The five-day festival commenced on Wednesday, Oct. 12, with a keynote address from Scott MacDonald, a cinematic historian and the author of the book “Binghamton Babylon: Voices from the Cinema Department 1967-1977.” This book inspired Santino DeAngelo, an master’s in fine arts candidate at Columbia University, to start the film festival.
“I was riding the subway one evening when I saw this man reading a book,” DeAngelo said. “And being from the area, I had no idea what it was about. So I asked the man, and once he told me all about it, I decided that we had to hold a film festival about it. We just had to.”
DeAngelo then contacted MacDonald, who agreed to come in to kick it off, and with the help of the staff of the Art Mission & Theater, they got to planning the festival.
Avant-garde cinema, also called experimental film, refers to films that don’t follow the traditional narrative cinematic technique. Rebecca Sheriff, the director of the Art Mission & Theater, explained that avant-garde was chosen as the genre for the festival because of the unique role that Binghamton has had in creating such films.
“I don’t think a lot of people are aware that the university at that time had a big influence on where avant-garde actually ended up going today,” Sheriff said.
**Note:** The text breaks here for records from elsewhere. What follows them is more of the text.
## In$_{0.1875}$Al$_{0.1875}$Ga$_{0.625}$As$_{0.3125}$Sb$_{0.6875}$/InGaAs (In fraction 0.875) heterojunction, (001) orientation, at the in-plane lattice constant of GaSb
ML-HSE06 + spin-orbit coupling results
remark: this method failed a lab check
conduction band offset ΔE$_{c}$ (positive if lower in In$_{0.1875}$Al$_{0.1875}$Ga$_{0.625}$As$_{0.3125}$Sb$_{0.6875}$): -0.70 eV

## GeSn (Sn fraction 0.09375)/InAlAs (In fraction 0.9375) heterojunction, (001) orientation, at the in-plane lattice constant of InP
ML-HSE06 + spin-orbit coupling results
remark: this method failed a lab check
conduction band offset ΔE$_{c}$ (positive if lower in Ge$_{0.90625}$Sn$_{0.09375}$): -0.14 eV

## In0.375Ga0.625As0.8125P0.1875/GaAs0.4375Sb0.5625 on GaAs0.6875Sb0.3125(001)
ML-HSE06 + spin-orbit coupling results
remark: this method failed a lab check
conduction band offset ΔE$_{c}$ (positive if lower in In$_{0.375}$Ga$_{0.625}$As$_{0.8125}$P$_{0.1875}$): 0.40 eV

## InGaN (In fraction 0.125)/AlGaN (Al fraction 0.5) heterojunction, (0001) orientation, at the in-plane lattice constant of AlN
ML-HSE06 + spin-orbit coupling results
remark: this method failed a lab check
conduction band offset ΔE$_{c}$ (positive if lower in In$_{0.125}$Ga$_{0.875}$N): 1.03 eV

## Al0.625Ga0.375N/ZnO on GaN(10−10)
ML-HSE06 + spin-orbit coupling results
remark: this method failed a lab check
conduction band offset ΔE$_{c}$ (positive if lower in Al$_{0.625}$Ga$_{0.375}$N): -1.00 eV

## GaAs0.6875Sb0.3125/InAs0.125P0.875 on InP(001)
ML-HSE06 + spin-orbit coupling results
remark: this method failed a lab check
conduction band offset ΔE$_{c}$ (positive if lower in GaAs$_{0.6875}$Sb$_{0.3125}$): -0.05 eV

## AlGaN (Al fraction 0.1875)/In$_{0.0625}$Al$_{0.25}$Ga$_{0.6875}$N heterojunction, (0001) orientation, at the in-plane lattice constant of GaN
ML-HSE06 + spin-orbit coupling results
remark: this method failed a lab check
conduction band offset ΔE$_{c}$ (positive if lower in Al$_{0.1875}$Ga$_{0.8125}$N): -0.12 eV

## InGaAs (In fraction 0.0625)/Al$_{0.4375}$Ga$_{0.5625}$As$_{0.75}$Sb$_{0.25}$ heterojunction, (001) orientation, at the in-plane lattice constant of InP
ML-HSE06 + spin-orbit coupling results
remark: this method failed a lab check
conduction band offset ΔE$_{c}$ (positive if lower in In$_{0.0625}$Ga$_{0.9375}$As): 0.55 eV

## AlP0.6875Sb0.3125/In0.3125Ga0.6875As0.0625P0.9375 on GaAs0.875P0.125(001)
ML-HSE06 + spin-orbit coupling results
remark: this method failed a lab check
conduction band offset ΔE$_{c}$ (positive if lower in AlP$_{0.6875}$Sb$_{0.3125}$): 0.33 eV

## In0.5625Al0.4375P/In0.0625Al0.9375As on Si0.5Ge0.5(001)
ML-HSE06 + spin-orbit coupling results
remark: this method failed a lab check
conduction band offset ΔE$_{c}$ (positive if lower in In$_{0.5625}$Al$_{0.4375}$P): -0.03 eV

## In$_{0.25}$Al$_{0.75}$As$_{0.5}$P$_{0.5}$/In$_{0.25}$Ga$_{0.75}$As$_{0.0625}$P$_{0.9375}$ heterojunction, (001) orientation, at the in-plane lattice constant of GaAs
ML-HSE06 + spin-orbit coupling results
remark: this method failed a lab check
conduction band offset ΔE$_{c}$ (positive if lower in In$_{0.25}$Al$_{0.75}$As$_{0.5}$P$_{0.5}$): 0.13 eV

## Zn0.1875Cd0.8125S0.0625Se0.9375/Zn0.25Cd0.1875Mg0.5625Se on InP(001)
ML-HSE06 + spin-orbit coupling results
remark: this method failed a lab check
conduction band offset ΔE$_{c}$ (positive if lower in Zn$_{0.1875}$Cd$_{0.8125}$S$_{0.0625}$Se$_{0.9375}$): 0.76 eV

## SiGe (Ge fraction 0.75)/SiSn (Sn fraction 0.125) heterojunction, (001) orientation, at the in-plane lattice constant of Si$_{0.75}$Ge$_{0.25}$
ML-HSE06 + spin-orbit coupling results
remark: this method failed a lab check
conduction band offset ΔE$_{c}$ (positive if lower in Si$_{0.25}$Ge$_{0.75}$): -0.30 eV

## AlGaSb (Al fraction 0.5)/GaAsSb (Sb fraction 0.6875) heterojunction, (001) orientation, at the in-plane lattice constant of GaSb
ML-HSE06 + spin-orbit coupling results
remark: this method failed a lab check
conduction band offset ΔE$_{c}$ (positive if lower in Al$_{0.5}$Ga$_{0.5}$Sb): -0.73 eV

## In$_{0.25}$Al$_{0.125}$Ga$_{0.625}$As/In$_{0.75}$Ga$_{0.25}$As$_{0.6875}$P$_{0.3125}$ heterojunction, (001) orientation, at the in-plane lattice constant of GaAs
ML-HSE06 + spin-orbit coupling results
remark: this method failed a lab check
conduction band offset ΔE$_{c}$ (positive if lower in In$_{0.25}$Al$_{0.125}$Ga$_{0.625}$As): -0.28 eV

## AlGaN (Al fraction 0.1875)/ZnO heterojunction, (0001) orientation, at the in-plane lattice constant of GaN
ML-HSE06 + spin-orbit coupling results
remark: this method failed a lab check
conduction band offset ΔE$_{c}$ (positive if lower in Al$_{0.1875}$Ga$_{0.8125}$N): -0.61 eV

## ZnSe/In0.9375Al0.0625As0.75P0.25 on GaAs(001)
ML-HSE06 + spin-orbit coupling results
remark: this method failed a lab check
conduction band offset ΔE$_{c}$ (positive if lower in ZnSe): -0.56 eV

## GaAsP (P fraction 0.25)/Hg$_{0.25}$Zn$_{0.375}$Mg$_{0.375}$S heterojunction, (110) orientation, at the in-plane lattice constant of AlAs
ML-HSE06 + spin-orbit coupling results
remark: this method failed a lab check
conduction band offset ΔE$_{c}$ (positive if lower in GaAs$_{0.75}$P$_{0.25}$): -0.35 eV

## InGaAs (In fraction 0.1875)/CdMgS (Cd fraction 0.1875) heterojunction, (001) orientation, at the in-plane lattice constant of In$_{0.1875}$Ga$_{0.8125}$As
ML-HSE06 + spin-orbit coupling results
remark: this method failed a lab check
conduction band offset ΔE$_{c}$ (positive if lower in In$_{0.1875}$Ga$_{0.8125}$As): 0.59 eV

## AlAs0.25P0.3125Sb0.4375/In0.625Al0.375As on InAs(110)
ML-HSE06 + spin-orbit coupling results
remark: this method failed a lab check
conduction band offset ΔE$_{c}$ (positive if lower in AlAs$_{0.25}$P$_{0.3125}$Sb$_{0.4375}$): -0.55 eV

## InAlP (In fraction 0.1875)/AlAs heterojunction, (001) orientation, at the in-plane lattice constant of GaAs
ML-HSE06 + spin-orbit coupling results
remark: this method failed a lab check
conduction band offset ΔE$_{c}$ (positive if lower in In$_{0.1875}$Al$_{0.8125}$P): 0.26 eV

## In$_{0.125}$Al$_{0.5625}$Ga$_{0.3125}$N/CdZnO (Cd fraction 0.0625) heterojunction, (0001) orientation, at the in-plane lattice constant of GaN
ML-HSE06 + spin-orbit coupling results
remark: this method failed a lab check
conduction band offset ΔE$_{c}$ (positive if lower in In$_{0.125}$Al$_{0.5625}$Ga$_{0.3125}$N): -0.80 eV

## AlPSb (Sb fraction 0.0625)/MgSSe (Se fraction 0.1875) heterojunction, (001) orientation, at the in-plane lattice constant of GaAs$_{0.125}$P$_{0.875}$
ML-HSE06 + spin-orbit coupling results
remark: this method failed a lab check
conduction band offset ΔE$_{c}$ (positive if lower in AlP$_{0.9375}$Sb$_{0.0625}$): 0.48 eV

## In$_{0.1875}$Al$_{0.125}$Ga$_{0.6875}$As$_{0.8125}$P$_{0.1875}$/HgMgS (Hg fraction 0.125) heterojunction, (001) orientation, at the in-plane lattice constant of InP
ML-HSE06 + spin-orbit coupling results
remark: this method failed a lab check
conduction band offset ΔE$_{c}$ (positive if lower in In$_{0.1875}$Al$_{0.125}$Ga$_{0.6875}$As$_{0.8125}$P$_{0.1875}$): 0.31 eV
Properties predicted by machine learning for materials that may not exist

Calculations on amorphous Co₀.₇₅Mo₀.₁₄Mg₀.₁₁ with ML-r2SCAN meta-GGA (remark: a learned potential made the glass; the modulus is about 15% above a fully relaxed glass's) yield a Young's modulus of 139 GPa. Calculations on amorphous As83C17 oxynitride with 85% N with ML-r²SCAN+rVV10 (remark: a learned potential made the glass) yield a Young's modulus of 59 GPa. With ML-r²SCAN+rVV10, we obtain for amorphous Ca₀.₄Si₀.₃Al₀.₃O₁.₄₅ (remark: a learned potential made the glass) a Young's modulus of 81 GPa. Calculations on amorphous aluminum silicon oxynitride (Al₀.₆Si₀.₄O₀.₅₂₃N₀.₇₈₅) with ML-r²SCAN+rVV10 (remark: a learned potential made the glass) yield a Young's modulus of 201 GPa. Calculations on amorphous Ti69Y23Zr8 with ML-r2SCAN meta-GGA (remark: a learned potential made the glass; the modulus is about 15% above a fully relaxed glass's) yield a Young's modulus of 62 GPa. With ML-r²SCAN+rVV10, we obtain for amorphous Ta₀.₇₃Ba₀.₂₇O₂.₁ (remark: a learned potential made the glass) a Young's modulus of 68 GPa. With ML-r²SCAN+rVV10, we obtain for amorphous La₀.₃₅Si₀.₃₃W₀.₂₄In₀.₀₈O₂.₀₂ (remark: a learned potential made the glass) a Young's modulus of 60 GPa. Calculations on amorphous In₀.₈₃Zn₀.₁₁La₀.₀₆O₁.₄₅ with ML-r²SCAN+rVV10 (remark: a learned potential made the glass) yield a Young's modulus of 105 GPa. With ML-r²SCAN+rVV10, we obtain for amorphous Ta40Zr26Hf23Ge11 oxide (remark: a learned potential made the glass) a Young's modulus of 109 GPa. Calculations on amorphous Ta₀.₅₇Si₀.₂₆Hf₀.₁₇ with ML-r2SCAN meta-GGA (remark: a learned potential made the glass; the modulus is about 15% above a fully relaxed glass's) yield a Young's modulus of 173 GPa. With ML-r²SCAN+rVV10, we obtain for amorphous Se₀.₉₁Te₀.₀₅As₀.₀₄ (remark: a learned potential made the glass) a Young's modulus of 12.0 GPa. Calculations on amorphous Co₀.₆₈P₀.₁₉B₀.₀₇Mo₀.₀₆ with ML-r2SCAN meta-GGA (remark: a learned potential made the glass; the modulus is about 15% above a fully relaxed glass's) yield a Young's modulus of 172 GPa. With ML-r²SCAN+rVV10, we obtain for amorphous silicon strontium aluminum oxynitride (Si₀.₈₂Sr₀.₁Al₀.₀₈O₁.₃₅₃N₀.₃₃₈) (remark: a learned potential made the glass) a Young's modulus of 93 GPa. With ML-r²SCAN+rVV10, we obtain for amorphous Sb21Ta16S63 (remark: a learned potential made the glass) a Young's modulus of 27.1 GPa. With ML-r²SCAN+rVV10, we obtain for amorphous Te₀.₇₄Zn₀.₁₄In₀.₁₂O₁.₈ (remark: a learned potential made the glass) a Young's modulus of 48.4 GPa. With ML-r2SCAN meta-GGA, we obtain for amorphous Co₀.₈₆Zr₀.₀₆Ta₀.₀₅Ge₀.₀₃ (remark: a learned potential made the glass; the modulus is about 15% above a fully relaxed glass's) a Young's modulus of 154 GPa. Calculations on amorphous Fe₀.₅₈B₀.₃Zr₀.₁₂ with ML-r2SCAN meta-GGA (remark: a learned potential made the glass; the modulus is about 15% above a fully relaxed glass's) yield a Young's modulus of 177 GPa. Calculations on amorphous aluminum strontium silicon oxynitride (Al₀.₇₃Sr₀.₁₇Si₀.₁O₀.₆₅₈N₀.₅₃₈) with ML-r²SCAN+rVV10 (remark: a learned potential made the glass) yield a Young's modulus of 146 GPa. With ML-r²SCAN+rVV10, we obtain for amorphous zinc silicon aluminum oxynitride (Zn₀.₈₃Si₀.₁₁Al₀.₀₆O₀.₈₅₈N₀.₁₈₈) (remark: a learned potential made the glass) a Young's modulus of 98 GPa. Calculations on amorphous Si₀.₅₇Sb₀.₄₃ with ML-r²SCAN+rVV10 (remark: a learned potential made the glass) yield a Young's modulus of 60 GPa. Calculations on amorphous Ta₀.₆₂C₀.₃₈ (2.101 g/cc) with ML-r²SCAN+rVV10 (remark: a learned potential made the glass) yield a Young's modulus of 226 GPa. With ML-r2SCAN meta-GGA, we obtain for amorphous Zr₀.₄₂Co₀.₃₃Ta₀.₁₆C₀.₀₉ (remark: a learned potential made the glass; the modulus is about 15% above a fully relaxed glass's) a Young's modulus of 106 GPa. With ML-r²SCAN+rVV10, we obtain for amorphous titanium yttrium silicon oxynitride (Ti₀.₆₂Y₀.₂₈Si₀.₁O₀.₅₇₂N₀.₈₅₈) (remark: a learned potential made the glass) a Young's modulus of 145 GPa. With ML-r²SCAN+rVV10, we obtain for amorphous In₀.₅₂Ta₀.₃₃Ge₀.₁₅O₁.₉ (remark: a learned potential made the glass) a Young's modulus of 98 GPa. With ML-r²SCAN+rVV10, we obtain for amorphous Si₀.₅₈Li₀.₄₂O₁.₃₇ (remark: a learned potential made the glass) a Young's modulus of 68 GPa. With ML-r2SCAN meta-GGA, we obtain for amorphous Co₀.₈₅Ta₀.₁₁B₀.₀₄ (remark: a learned potential made the glass; the modulus is about 15% above a fully relaxed glass's) a Young's modulus of 165 GPa. Calculations on amorphous Y₀.₉₄Zr₀.₀₆O₁.₅₃ with ML-r²SCAN+rVV10 (remark: a learned potential made the glass) yield a Young's modulus of 113 GPa. Calculations on amorphous Al₀.₈₄P₀.₁₆O₁.₆₆ with ML-r²SCAN+rVV10 (remark: a learned potential made the glass) yield a Young's modulus of 132 GPa. With ML-r²SCAN+rVV10, we obtain for amorphous Zn₀.₄₃Ti₀.₃₆In₀.₂₁O₁.₄₇ (remark: a learned potential made the glass) a Young's modulus of 106 GPa. Calculations on amorphous Cr₀.₇₂Te₀.₂H₀.₀₄N₀.₀₄ (2.060 g/cc) with ML-r²SCAN+rVV10 (remark: a learned potential made the glass) yield a Young's modulus of 78 GPa. With ML-r²SCAN+rVV10, we obtain for amorphous Nb51P27B22 oxide (remark: a learned potential made the glass) a Young's modulus of 56 GPa. Calculations on amorphous Si₀.₄₅Te₀.₃₅Ge₀.₂ with ML-r²SCAN+rVV10 (remark: a learned potential made the glass) yield a Young's modulus of 46.1 GPa.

Task: estimate the ML-r²SCAN+rVV10 result for a film of Al (111) on Ag$_{2}$SiO$_{3}$ (001) (remark: this method failed a lab check).
Answer: interface separation energy 2.36 J m⁻²

Task: estimate the ML-r²SCAN+rVV10 result for a film of Ba$_{3}$SnO (100) on SeO$_{2}$ (100) (remark: this method failed a lab check).
Answer: interface separation energy 2.69 J m⁻²

Q: What does ML-r²SCAN+rVV10 give for a film of CuInO$_{2}$ (11-20) on SbI$_{3}$ (0001) (remark: this method failed a lab check)?
A: The interface separation energy is 0.43 J m⁻².

Q: What does ML-r²SCAN+rVV10 give for a film of WSe$_{2}$ (0001) on TaN (10-11) [P-6m2] (remark: this method failed a lab check)?
A: The interface separation energy is 1.59 J m⁻².

Q: What does ML-r²SCAN+rVV10 give for a film of SrS (100) on BaS (100), fit 2 (remark: this method failed a lab check)?
A: The interface separation energy is 0.53 J m⁻².

Task: estimate the ML-r²SCAN+rVV10 result for a film of Ba$_{2}$ZnN$_{2}$ (101) on LiTaO$_{3}$ (11-20) (remark: this method failed a lab check).
Answer: interface separation energy 0.92 J m⁻²

Q: What does ML-r²SCAN+rVV10 give for a film of SrTiO$_{3}$ (100) on AlP (110) (remark: this method failed a lab check)?
A: The interface separation energy is 1.21 J m⁻².

Q: What does ML-r²SCAN+rVV10 give for P63/m Ba4Ta2O9(0001) on Fd-3m Si(100) (remark: this method failed a lab check)?
A: The interface separation energy is 0.79 J m⁻².

Task: estimate the ML-r²SCAN+rVV10 result for a film of SrMoO$_{4}$ (001) on ferroelectric orthorhombic HfO$_{2}$ (100) (remark: this method failed a lab check).
Answer: interface separation energy 1.92 J m⁻²

Q: What does ML-r²SCAN+rVV10 give for a film of Ti (10-11) on CaO$_{2}$ (001) (remark: this method failed a lab check)?
A: The interface separation energy is 6.96 J m⁻².

Q: What does ML-r²SCAN+rVV10 give for a film of hexagonal NbN (10-10) on Y$_{2}$O$_{3}$ (110) (remark: this method failed a lab check)?
A: The interface separation energy is 1.26 J m⁻².

Q: What does ML-r²SCAN+rVV10 give for Imm2 Cu2SnTe3(010) on P63/mmc Ru(0001) (remark: this method failed a lab check)?
A: The interface separation energy is 2.16 J m⁻².

Task: estimate the ML-r²SCAN+rVV10 result for a film of ThN (111) on Bi$_{2}$O$_{2}$Se (101) (remark: this method failed a lab check).
Answer: interface separation energy 2.94 J m⁻²

Task: estimate the ML-r²SCAN+rVV10 result for a film of PdTe$_{2}$ (0001) on MgBr$_{2}$ (0001) (remark: this method failed a lab check).
Answer: interface separation energy 0.22 J m⁻²

Q: What does ML-r²SCAN+rVV10 give for a film of Mg$_{4}$Ta$_{2}$O$_{9}$ (0001) on TaO$_{2}$ (100) (remark: this method failed a lab check)?
A: The interface separation energy is 0.61 J m⁻².

Q: What does ML-r²SCAN+rVV10 give for Immm Rb2PtS2(011) on Fm-3m K2O(111) (remark: this method failed a lab check)?
A: The interface separation energy is 0.42 J m⁻².

Task: estimate the ML-r²SCAN+rVV10 result for P-4m2 AlInAs2(112) [zincblende (110)] on P4/nmm LaCuOSe(102) (remark: this method failed a lab check).
Answer: interface separation energy 0.82 J m⁻²

Q: What does ML-r²SCAN+rVV10 give for a film of Ba$_{2}$ZnN$_{2}$ (001) on cubic SrZrO$_{3}$ (100) (remark: this method failed a lab check)?
A: The interface separation energy is 2.68 J m⁻².

Q: What does ML-r²SCAN+rVV10 give for a film of Ca$_{2}$GeO$_{4}$ (010) on t-ZrO$_{2}$ (100) (remark: this method failed a lab check)?
A: The interface separation energy is 1.80 J m⁻².

Q: What does ML-r²SCAN+rVV10 give for a film of ferroelectric orthorhombic HfO$_{2}$ (210) on tetragonal YSi$_{2}$ (001) (remark: this method failed a lab check)?
A: The interface separation energy is 1.33 J m⁻².

Task: estimate the ML-r²SCAN+rVV10 result for I4/mmm ZrAl3(101) on Fm-3m BaTe(100) (remark: this method failed a lab check).
Answer: interface separation energy 0.87 J m⁻²

Task: estimate the ML-r²SCAN+rVV10 result for a film of Ho$_{2}$O$_{2}$Se (01-11) on NbIr$_{3}$ (100) (remark: this method failed a lab check).
Answer: interface separation energy 2.17 J m⁻²

Task: estimate the ML-r²SCAN+rVV10 result for R-3m Sb(0001) on Pnma MoGe2(100), fit 3 (remark: this method failed a lab check).
Answer: interface separation energy 1.18 J m⁻²

Task: estimate the ML-r²SCAN+rVV10 result for Pm-3m ScAl3(111) on F-43m ZrCoBi(100) (remark: this method failed a lab check).
Answer: interface separation energy 2.53 J m⁻²

Task: estimate the ML-r²SCAN+rVV10 result for a film of SrBi$_{2}$O$_{4}$ (100) on Ru$_{5}$Si$_{3}$ (010) (remark: this method failed a lab check).
Answer: interface separation energy 1.11 J m⁻²

Q: What does ML-r²SCAN+rVV10 give for Pmc21 InGaN2(110) [wurtzite (10-10)] on Pm-3m Sr3SnO(110) (remark: this method failed a lab check)?
A: The interface separation energy is 1.53 J m⁻².

Task: estimate the ML-r²SCAN+rVV10 result for a film of YGe (010) on LiNbO$_{2}$ (0001) (remark: this method failed a lab check).
Answer: interface separation energy 1.07 J m⁻²

Q: What does ML-r²SCAN+rVV10 give for a film of HgCdTe$_{2}$ (100) [zincblende (110)] on LaSe (100) (remark: this method failed a lab check)?
A: The interface separation energy is 1.04 J m⁻².

Task: estimate the ML-r²SCAN+rVV10 result for Pm-3m RuAl(110) on P63/mmc Sr(0001) (remark: this method failed a lab check).
Answer: interface separation energy 2.23 J m⁻²

Q: What does ML-r²SCAN+rVV10 give for a film of YAg (100) on BP (100), fit 2 (remark: this method failed a lab check)?
A: The interface separation energy is 3.48 J m⁻².

Task: estimate the ML-r²SCAN+rVV10 result for a film of cubic SrZrO$_{3}$ (110) on CuSbS$_{2}$ (001) (remark: this method failed a lab check).
Answer: interface separation energy 0.83 J m⁻²

Q: What does ML-r²SCAN+rVV10 give for a film of BaTiSi$_{3}$O$_{9}$ (11-20) on Ag (110) (remark: this method failed a lab check)?
A: The interface separation energy is 0.88 J m⁻².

Over the next three days, there were screenings of some of newest avant-garde films. Films from all over, as well as outside of the country were shown, including some from Los Angeles, Brazil and the city of Binghamton. The genres were diverse, varying from comedy, to science fiction and heart-warming takes on growing up.
Twenty-seven films were selected for the festival in all, each ranging in length from three to 15 minutes. Screenings took place in five hour-long blocks, with 10-minute breaks in between.
This was the first year of the Binghamton Babylon Film Festival, but Sheriff confirms that it will be held again next fall.
“Next year it’s going to be an even bigger festival,” Sheriff said. “We’re going to start accepting submissions in January, so there’ll be a lot more time to work on things for that.”
DeAngelo shared that he was pleased with the positive reactions he had been getting from festival-goers.
“There was a woman who came up to me right after the screenings ended the other day and we got talking about the films for a whole half-hour,” DeAngelo said. “She loved it.”
The film festival exposes viewers to films different than the ones that they are used to, and this helps them not only watch something different but also expand their horizons.
“My hopes for this weekend are just to get people acquainted with this festival, get people acquainted with the Art Mission Theatre and come in and learn a little bit more about filmmaking and understand movies kind of a little bit differently than you would if you were just going to a Regal …” Sheriff said.
The festival concluded on Sunday with the Rod Serling Film Festival.